Prior to Sec. 355(e), a distributing corporation could have an ownership change in connection with a Sec. 355 distribution by combining the distribution with a tax-free reorganization, thereby avoiding the limits on tax-free Sec. 355 distributions. This type of transaction is referred to as a "Morris Trust transaction," after Mary Arch W. Morris Trust, 367 F2d 794 (4th Cir. 1966).

In August 2001, the Service issued temporary regulations, almost identical to previously issued proposed regulations that defined a plan or a series of related transactions for purposes of the anti-Morris Trust statutory provision. The regulations contained a number of safe harbors that planners could use to avoid triggering gain recognition under Sec. 355(e).

   

The Facts-and-Circumstances Test

The prior regulations identified a number of facts and circumstances that tend to establish whether a distribution and a subsequent acquisition are part of a plan. For an acquisition following a distribution, both the distribution and acquisition would be part of a plan if the distributing and the controlled corporations (or any of their controlling shareholders) intended the acquisition (or a similar acquisition) to occur in connection with the distribution on the distribution date. Generally, the test emphasized whether bilateral discussions, agreements or arrangements about the acquisition occurred prior to the distribution.

Temp. Regs. Sec. 1.355-7T(b)(2) retains this understanding. Besides an acquisition involving a public offering, a distribution and a post-distribution acquisition would be part of a plan only if an agreement, understanding, arrangement or substantial negotiations about the acquisition (or a similar acquisition) existed at any time during a two-year period ending on the distribution date. In light of this, the revised temporary regulations delete the provision in the 2001 proposed regulations that a business purpose would exist if within six months after the distribution, an acquisition occurred, or an agreement, understanding, arrangement or substantial negotiations existed (the "reasonable certainty rule").

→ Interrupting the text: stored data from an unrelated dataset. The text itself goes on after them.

Relaxed surfaces of Zr6NC2 (P-3m1)

Miller indices refer to the conventional cell with roughly a = 6.6 Å, c = 16.2 Å. A slab's termination, or an adsorbate's site, needn't be the most stable one. Unless it was free, the lattice is the bulk crystal's, which may come from another functional.

A (01-12) slab (24 C, 12 N and 72 Zr atoms), relaxed in r2SCAN with the first 36 atoms held:
108
Lattice="6.6288 0 0 0 19.865 0 0 0 26.8644" pbc="T T F"
Zr 1.753 4.966 12.192
Zr 4.876 4.966 12.192
C 3.314 6.63 12.248
C 3.314 9.964 12.238
Zr 1.739 11.613 12.185
Zr 4.89 11.613 12.185
Zr 1.738 18.211 12.202
Zr 4.891 18.211 12.202
C 3.314 0.006 12.262
Zr 1.753 1.67 12.318
Zr 4.876 1.67 12.318
N 3.314 3.318 12.255
Zr 1.738 8.29 12.309
Zr 4.891 8.29 12.309
N 3.314 13.25 12.255
Zr 1.739 14.888 12.325
Zr 4.89 14.888 12.325
C 3.314 16.537 12.272
Zr 3.314 3.233 14.524
Zr 3.314 6.717 14.538
Zr 3.314 9.868 14.536
Zr 3.314 13.37 14.515
Zr 3.314 0.075 14.552
C 1.661 1.661 14.598
C 4.968 1.661 14.598
C 1.653 8.293 14.596
C 4.976 8.293 14.596
Zr 0 9.879 14.643
Zr 0 13.353 14.643
N 1.657 14.909 14.597
N 4.972 14.909 14.597
Zr 3.314 16.466 14.552
Zr 0 0.086 14.658
Zr 0 3.237 14.657
Zr 0 6.721 14.67
Zr 0 16.449 14.68
C 0 3.288 7.51
C 0 6.665 7.536
N 0 9.958 7.546
C 0 13.218 7.533
C 0 16.548 7.546
N 0 19.856 7.543
Zr 1.522 1.637 7.698
Zr 5.107 1.637 7.698
Zr 1.549 4.974 7.674
Zr 5.08 4.974 7.674
Zr 1.53 8.318 7.725
Zr 5.099 8.318 7.725
Zr 1.538 11.578 7.747
Zr 5.091 11.578 7.747
Zr 1.546 14.881 7.704
Zr 5.083 14.881 7.704
Zr 1.539 18.214 7.695
Zr 5.09 18.214 7.695
Zr 0 3.361 9.878
C 1.651 4.968 9.927
C 4.977 4.968 9.927
Zr 0 6.57 9.891
Zr 3.314 6.555 9.934
Zr 0 10.017 9.901
Zr 3.314 10.027 9.939
Zr 0 13.219 9.914
Zr 0 16.589 9.91
Zr 3.314 16.626 9.947
C 1.644 18.202 9.934
C 4.984 18.202 9.934
Zr 0 19.802 9.891
Zr 3.314 19.788 9.945
Zr 3.314 3.394 9.956
N 1.646 11.605 9.967
N 4.983 11.605 9.967
Zr 3.314 13.162 9.961
Zr 1.578 1.665 16.911
Zr 5.051 1.665 16.911
C 0 3.336 16.935
N 0 6.63 16.924
Zr 1.563 8.287 16.904
Zr 5.066 8.287 16.904
C 0 9.96 16.928
C 0 13.266 16.899
Zr 1.59 14.917 16.895
Zr 5.039 14.917 16.895
N 0 16.564 16.87
Zr 1.614 18.203 16.936
Zr 5.015 18.203 16.936
C 0 19.85 16.915
Zr 1.59 4.987 16.979
Zr 5.039 4.987 16.979
Zr 1.603 11.615 16.959
Zr 5.026 11.615 16.959
Zr 3.314 13.2 19.142
Zr 0 16.699 19.068
Zr 3.314 16.666 19.062
Zr 0 19.73 19.134
Zr 3.314 19.68 19.136
Zr 0 3.418 19.193
Zr 3.314 3.433 19.179
Zr 0 6.528 19.152
Zr 3.314 6.512 19.183
Zr 0 10.081 19.18
Zr 3.314 10.113 19.186
Zr 0 13.192 19.163
C 1.667 4.973 19.332
C 4.962 4.973 19.332
C 1.67 11.637 19.32
C 4.959 11.637 19.32
N 1.642 18.222 19.299
N 4.987 18.222 19.299

A (10-11) slab (32 C, 16 N and 96 Zr atoms), relaxed in r2SCAN:
144
Lattice="6.6288 0 0 0 34.3948 0 0 0 25.8229" pbc="T T F"
N 3.314 7.606 7.837
C 0 13.441 7.807
C 3.314 30.569 7.809
Zr 0 0.127 8.863
Zr 1.557 2.817 8.867
Zr 5.072 2.817 8.867
Zr 3.314 5.828 8.865
Zr 1.763 8.491 8.859
Zr 4.865 8.491 8.859
Zr 0 11.6 8.851
Zr 1.556 14.336 8.905
Zr 5.072 14.336 8.905
Zr 3.314 17.369 8.904
Zr 1.753 20.047 8.936
Zr 4.876 20.047 8.936
Zr 3.314 28.742 8.871
Zr 1.759 31.482 8.897
Zr 4.87 31.482 8.897
Zr 0 5.692 8.959
Zr 3.314 11.507 8.951
Zr 0 17.232 8.994
Zr 3.314 22.942 9.049
Zr 1.569 25.677 8.994
Zr 5.06 25.677 8.994
Zr 0 28.637 8.984
Zr 3.314 34.38 8.955
Zr 0 22.986 9.07
N 1.674 6.679 10.147
N 4.954 6.679 10.147
C 3.314 9.54 10.14
C 1.663 0.943 10.184
C 4.965 0.943 10.184
C 0 3.825 10.199
C 1.656 12.443 10.187
C 4.973 12.443 10.187
N 0 15.304 10.209
C 1.651 18.173 10.235
C 4.978 18.173 10.235
C 0 26.731 10.245
C 1.665 29.609 10.206
C 4.964 29.609 10.206
N 3.314 32.463 10.189
C 3.314 21.03 10.268
N 1.655 23.856 10.305
N 4.974 23.856 10.305
Zr 0 1.904 11.447
Zr 3.314 1.826 11.503
Zr 1.593 4.829 11.493
Zr 5.036 4.829 11.493
Zr 0 7.514 11.473
Zr 3.314 7.625 11.501
Zr 1.735 10.547 11.5
Zr 4.893 10.547 11.5
Zr 3.314 13.305 11.536
Zr 0 13.388 11.525
Zr 1.574 16.295 11.534
Zr 5.054 16.295 11.534
Zr 3.314 19.115 11.514
Zr 0 24.818 11.539
Zr 0 30.485 11.543
Zr 3.314 30.572 11.525
Zr 1.739 33.471 11.502
Zr 4.89 33.471 11.502
Zr 0 19.055 11.559
Zr 1.732 22.008 11.597
Zr 4.897 22.008 11.597
Zr 3.314 24.703 11.577
Zr 1.584 27.739 11.556
Zr 5.045 27.739 11.556
N 0 5.725 12.856
C 3.314 11.447 12.892
C 0 17.199 12.931
C 0 28.655 12.938
C 3.314 34.386 12.885
N 3.314 22.921 12.966
Zr 0 3.943 14.245
Zr 1.583 6.638 14.226
Zr 5.046 6.638 14.226
Zr 1.73 0.907 14.266
Zr 4.898 0.907 14.266
Zr 3.314 3.827 14.284
Zr 0 9.531 14.309
Zr 3.314 9.591 14.264
Zr 1.74 12.351 14.289
Zr 4.889 12.351 14.289
Zr 0 15.34 14.287
Zr 3.314 15.258 14.298
Zr 1.579 18.098 14.323
Zr 5.05 18.098 14.323
Zr 0 21.02 14.322
Zr 3.314 21.132 14.35
Zr 1.722 23.817 14.33
Zr 4.907 23.817 14.33
Zr 0 26.82 14.32
Zr 1.575 29.57 14.321
Zr 5.053 29.57 14.321
Zr 0 32.469 14.298
Zr 3.314 32.556 14.279
Zr 3.314 26.741 14.376
N 1.66 4.79 15.518
N 4.969 4.79 15.518
C 3.314 1.915 15.578
C 0 7.615 15.555
C 1.663 10.473 15.588
C 4.966 10.473 15.588
N 3.314 13.342 15.613
C 1.659 16.203 15.636
C 4.97 16.203 15.636
C 3.314 24.821 15.624
C 1.651 27.703 15.639
C 4.978 27.703 15.639
N 0 30.578 15.634
C 1.649 33.432 15.617
C 4.98 33.432 15.617
C 0 19.106 15.682
N 1.64 21.967 15.676
N 4.989 21.967 15.676
Zr 3.314 0.008 16.839
Zr 1.746 2.969 16.829
Zr 4.883 2.969 16.829
Zr 0 5.704 16.774
Zr 3.314 5.66 16.753
Zr 3.314 11.414 16.829
Zr 1.561 8.599 16.887
Zr 5.068 8.599 16.887
Zr 0 11.277 16.919
Zr 1.758 14.31 16.918
Zr 4.871 14.31 16.918
Zr 0 17.139 16.872
Zr 3.314 22.954 16.864
Zr 0 28.661 16.868
Zr 1.556 31.559 16.926
Zr 5.073 31.559 16.926
Zr 3.314 17.046 16.972
Zr 1.551 20.155 16.964
Zr 5.078 20.155 16.964
Zr 0 22.818 16.958
S -3.317 -2.898 -14.28
Sb -9.661 -6.828 -13.737
Sb -9.657 -2.709 -13.737
S -0.54 -4.781 -13.063
S -0.451 -8.544 -13.035
S -0.448 -1.014 -13.032
Sb -5.107 -4.797 -12.836
Sb -5.209 -8.623 -12.73
Sb -5.22 -0.954 -12.718
Mg -1.908 -10.514 -12.099
Mg -1.994 -6.702 -12.105
Mg -1.992 -2.857 -12.105
S -6.584 -10.516 -11.789
S -6.554 -6.721 -11.833
S -6.557 -2.861 -11.829
S -3.437 -8.623 -11.068
S -3.463 -4.781 -11.064
S -3.442 -0.948 -11.064
S -9.274 -8.599 -10.527
S -9.259 -4.783 -10.541
S -9.277 -0.969 -10.526
S -0.88 -6.694 -9.759
S -0.884 -2.889 -9.758
S -0.883 -10.523 -9.741
Mg -7.857 -10.513 -9.616
Mg -7.827 -6.697 -9.626
Mg -7.828 -2.862 -9.624
Sb -10.986 -4.795 -8.863
Sb -10.993 -8.61 -8.85
Sb -10.995 -0.984 -8.85
S -6.276 -8.601 -8.586
S -6.276 -4.779 -8.589
S -6.278 -0.957 -8.584
Sb -4.118 -10.489 -8.111
Sb -4.116 -6.665 -8.1
Sb -4.115 -2.845 -8.106
S -8.92 -10.52 -7.3
S -8.909 -6.698 -7.301
S -8.907 -2.881 -7.297
S -2.622 -8.584 -7.142
S -2.624 -4.761 -7.13
S -2.619 -0.944 -7.142
Sb -7.406 -8.616 -6.348
Sb -7.401 -4.797 -6.34
Sb -7.405 -0.976 -6.344
S -5.259 -10.504 -5.876
S -5.256 -6.688 -5.868
S -5.255 -2.857 -5.873
Sb -0.535 -10.487 -5.564
Sb -0.531 -6.672 -5.589
Sb -0.527 -2.842 -5.595
Mg -3.715 -8.586 -4.823
Mg -3.699 -4.768 -4.795
Mg -3.715 -0.956 -4.826
S -10.654 -8.579 -4.668
S -10.65 -4.761 -4.684
S -10.654 -0.942 -4.667
S -2.297 -10.5 -3.925
S -2.253 -6.686 -3.911
S -2.249 -2.847 -3.916
S -8.071 -10.504 -3.391
S -8.035 -6.689 -3.425
S -8.029 -2.853 -3.414
S -4.961 -8.606 -2.613
S -4.951 -4.765 -2.645
S -4.957 -0.925 -2.617
Mg -9.46 -8.612 -2.364
Mg -9.433 -4.775 -2.422
Mg -9.459 -0.942 -2.362
Sb -6.325 -10.501 -1.686
Sb -6.367 -6.696 -1.645
Sb -6.351 -2.839 -1.639
S -11.17 -10.509 -1.424
S -10.946 -6.713 -1.413
S -10.951 -2.849 -1.41
Sb -1.464 -8.715 -0.823
Sb -1.452 -0.852 -0.822
Sb -1.885 -4.788 -0.686
S -8.166 -8.551 -0.23
S -8.224 -4.763 -0.2
S -8.175 -0.975 -0.221

One interstitial S atom (Mg12S49Sb24, charge -2), relaxed in r2SCAN+rVV10:
85
Lattice="0 -11.4634 0 -11.4954 0 0 0 0 -14.4534" pbc="T T T"
S -8.487 -4.851 -14.393
S -8.47 -0.878 -14.414
S -3.251 -10.538 -14.29
S -3.272 -6.67 -14.267
S -3.172 -2.868 -14.331
Sb -9.909 -10.485 -13.532
Sb -9.917 -6.708 -13.533
Sb -9.911 -2.866 -13.539
S -0.694 -8.606 -12.98
S -0.582 -4.803 -13.008
S -0.581 -0.926 -13.011
Sb -5.281 -4.776 -12.85
Sb -5.324 -0.996 -12.807
Sb -5.34 -8.619 -12.713
Mg -2.159 -10.518 -12.012
Mg -2.158 -6.691 -12.009
Mg -2.118 -2.869 -12.031
S -6.7 -10.516 -11.818
S -6.677 -6.7 -11.839
S -6.636 -2.891 -11.802
S -3.558 -4.767 -11.085
S -3.563 -0.978 -11.077
S -3.601 -8.609 -11.019
S -9.285 -8.604 -10.504
S -9.285 -4.783 -10.529
S -9.282 -0.961 -10.526
S -0.885 -10.527 -9.782
S -0.884 -6.704 -9.786
S -0.883 -2.881 -9.79
Mg -7.835 -10.51 -9.582
Mg -7.826 -6.687 -9.597
Mg -7.826 -2.87 -9.585
Sb -11.022 -4.8 -8.861
Sb -11.02 -0.977 -8.859
Sb -11.023 -8.619 -8.847
S -6.281 -8.603 -8.59
S -6.272 -4.774 -8.593
S -6.27 -0.967 -8.586
Sb -4.076 -2.838 -8.153
Sb -4.1 -10.474 -8.116
Sb -4.089 -6.671 -8.118
S -8.902 -10.531 -7.284
S -8.899 -6.689 -7.294
S -8.912 -2.878 -7.293
S -2.599 -8.583 -7.193
S -2.57 -4.771 -7.195
S -2.578 -0.931 -7.189
Sb -7.395 -8.615 -6.355
Sb -7.386 -4.777 -6.357
Sb -7.393 -0.999 -6.35
S -5.215 -10.486 -5.877
S -5.212 -6.696 -5.881
S -5.176 -2.864 -5.894
Sb -0.382 -10.444 -5.611
Sb -0.386 -6.708 -5.619
Sb -0.47 -2.845 -5.547
Mg -3.589 -4.863 -4.894
Mg -3.594 -0.852 -4.882
Mg -3.643 -8.591 -4.846
S -10.472 -8.58 -4.654
S -10.615 -4.782 -4.63
S -10.614 -0.916 -4.623
S -2.12 -10.438 -3.963
S -2.121 -6.735 -3.969
S -2.245 -2.856 -3.913
S -8.299 -2.866 -3.512
S -7.99 -10.533 -3.26
S -7.996 -6.645 -3.264
Sb -5.888 -2.861 -2.816
S -4.914 -8.579 -2.566
S -4.576 -5.164 -2.63
S -4.569 -0.547 -2.614
Mg -9.416 -8.594 -2.309
Mg -9.448 -4.769 -2.294
Mg -9.436 -0.961 -2.299
Sb -6.172 -10.509 -1.626
Sb -6.184 -6.652 -1.629
S -11.059 -10.456 -1.306
S -11.06 -6.737 -1.314
S -11.034 -2.871 -1.308
Sb -1.722 -8.613 -0.757
Sb -1.728 -4.803 -0.77
Sb -1.718 -0.948 -0.777
S -6.373 -2.89 -0.536
S -8.368 -8.585 -0.023

One interstitial S atom (Mg12S49Sb24, charge -1, atomic moments summing to 0.6 μB), relaxed in r2SCAN+rVV10:
85
Lattice="0 -11.4634 0 -11.4954 0 0 0 0 -14.4534" pbc="T T T"
S -8.494 -4.874 -14.387
S -8.463 -0.867 -14.42
S -3.259 -10.554 -14.339
S -3.274 -6.653 -14.308
S -3.16 -2.868 -14.335
Sb -9.901 -10.481 -13.537
Sb -9.93 -6.716 -13.525
Sb -9.903 -2.87 -13.54
S -0.705 -8.613 -13.003
S -0.565 -4.799 -13.023
S -0.564 -0.927 -13.026
Sb -5.246 -4.796 -12.788
Sb -5.306 -0.987 -12.761
Sb -5.337 -8.623 -12.718
Mg -2.16 -10.518 -12.032
Mg -2.153 -6.701 -12.026
Mg -2.105 -2.867 -12.028
S -6.696 -10.514 -11.817
S -6.671 -6.707 -11.836
S -6.607 -2.897 -11.768
S -3.538 -0.975 -11.059
S -3.594 -8.613 -11.037
S -3.519 -4.777 -11.048
S -9.281 -8.606 -10.508
S -9.277 -4.783 -10.54
S -9.273 -0.961 -10.533
S -0.884 -10.525 -9.799
S -0.881 -6.706 -9.799
S -0.879 -2.881 -9.792
Mg -7.836 -10.508 -9.581
Mg -7.83 -6.691 -9.596
Mg -7.831 -2.869 -9.577
Sb -11.027 -8.619 -8.859
Sb -11.016 -4.802 -8.874
Sb -11.017 -0.972 -8.872
S -6.269 -8.602 -8.594
S -6.261 -4.774 -8.593
S -6.261 -0.963 -8.587
Sb -4.086 -10.472 -8.115
Sb -4.082 -6.675 -8.124
Sb -4.075 -2.838 -8.12
S -8.905 -10.522 -7.281
S -8.9 -6.693 -7.292
S -8.912 -2.877 -7.285
S -2.578 -8.582 -7.186
S -2.552 -4.77 -7.21
S -2.559 -0.934 -7.195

However, all facts and circumstances must be considered. For example, if a distribution was motivated by a corporate business purpose other than facilitating an acquisition (or a similar acquisition), and occurred at approximately the same time and in a similar form, regardless of whether the acquisition (or a similar acquisition) was effected, the taxpayer might be able to establish that the distribution and the acquisition were not part of a plan (Temp. Regs. Sec. 1.355-7T(b)(2)). This should make it easier to avoid taxation of a distribution using the general facts-and-circumstances test.

   

Similar Acquisition

The prior regulations also provided that an acquisition and an intended acquisition may be similar, even though the identity of the acquirer, the acquisition’s timing or the actual acquisition’s terms are different from the intended acquisition. Temp. Regs. Sec. 1.355-7T(h)(8) has a narrow definition of "similar acquisition." In general, an actual acquisition is similar to another potential acquisition if the actual acquisition resulted in a direct or indirect combination of all or a significant portion of the same business operations as the combination that would have been effected by such other potential acquisition. Thus, an actual acquisition might be similar to another acquisition, even if the timing or terms of the actual acquisition are different from those of the other acquisition (Temp. Regs. Sec. 1.355-7T(h)(8)). This reverses the conclusion of Example 7 in the prior regulations.

   

Substantial Negotiations

The revised temporary regulations provide a definition, absent from the prior regulations, of substantial negotiations. Substantial negotiations generally require discussions of significant economic terms. For example, in a reorganization, the exchange ratio between one or more officers, directors or controlling shareholders of a distributing or a controlled corporation (or another person or persons with the implicit or explicit permission of one or more officers, directors or controlling shareholders of the distributing corporation or a person who has the permission of the distributing corporation) may be significant (Temp. Regs. Sec. 1.355-7T(h)(1)(ii)). Thus, both the content of the discussions and the persons engaging in them have a bearing on whether negotiations are considered substantial.

   

Safe Harbors

Safe Harbors I and II of the prior regulations ensured that a distribution and later acquisition would not be treated as part of a plan if, among other conditions, the acquisition occurred more than six months after the distribution, and no agreement, understanding, arrangement or substantial negotiations existed within six months after the distribution. Thus, the safe harbors would not be available if an agreement, understanding, arrangement or substantial negotiations existed at any time prior to the distribution. Under the prior temporary regulations, some practitioners believed that if relevant parties engaged in substantial negotiations prior to the distribution, Safe Harbors I and II would still be available, as long as the negotiations terminated without an agreement prior to the distribution and did not resume until six months or a year after the distribution.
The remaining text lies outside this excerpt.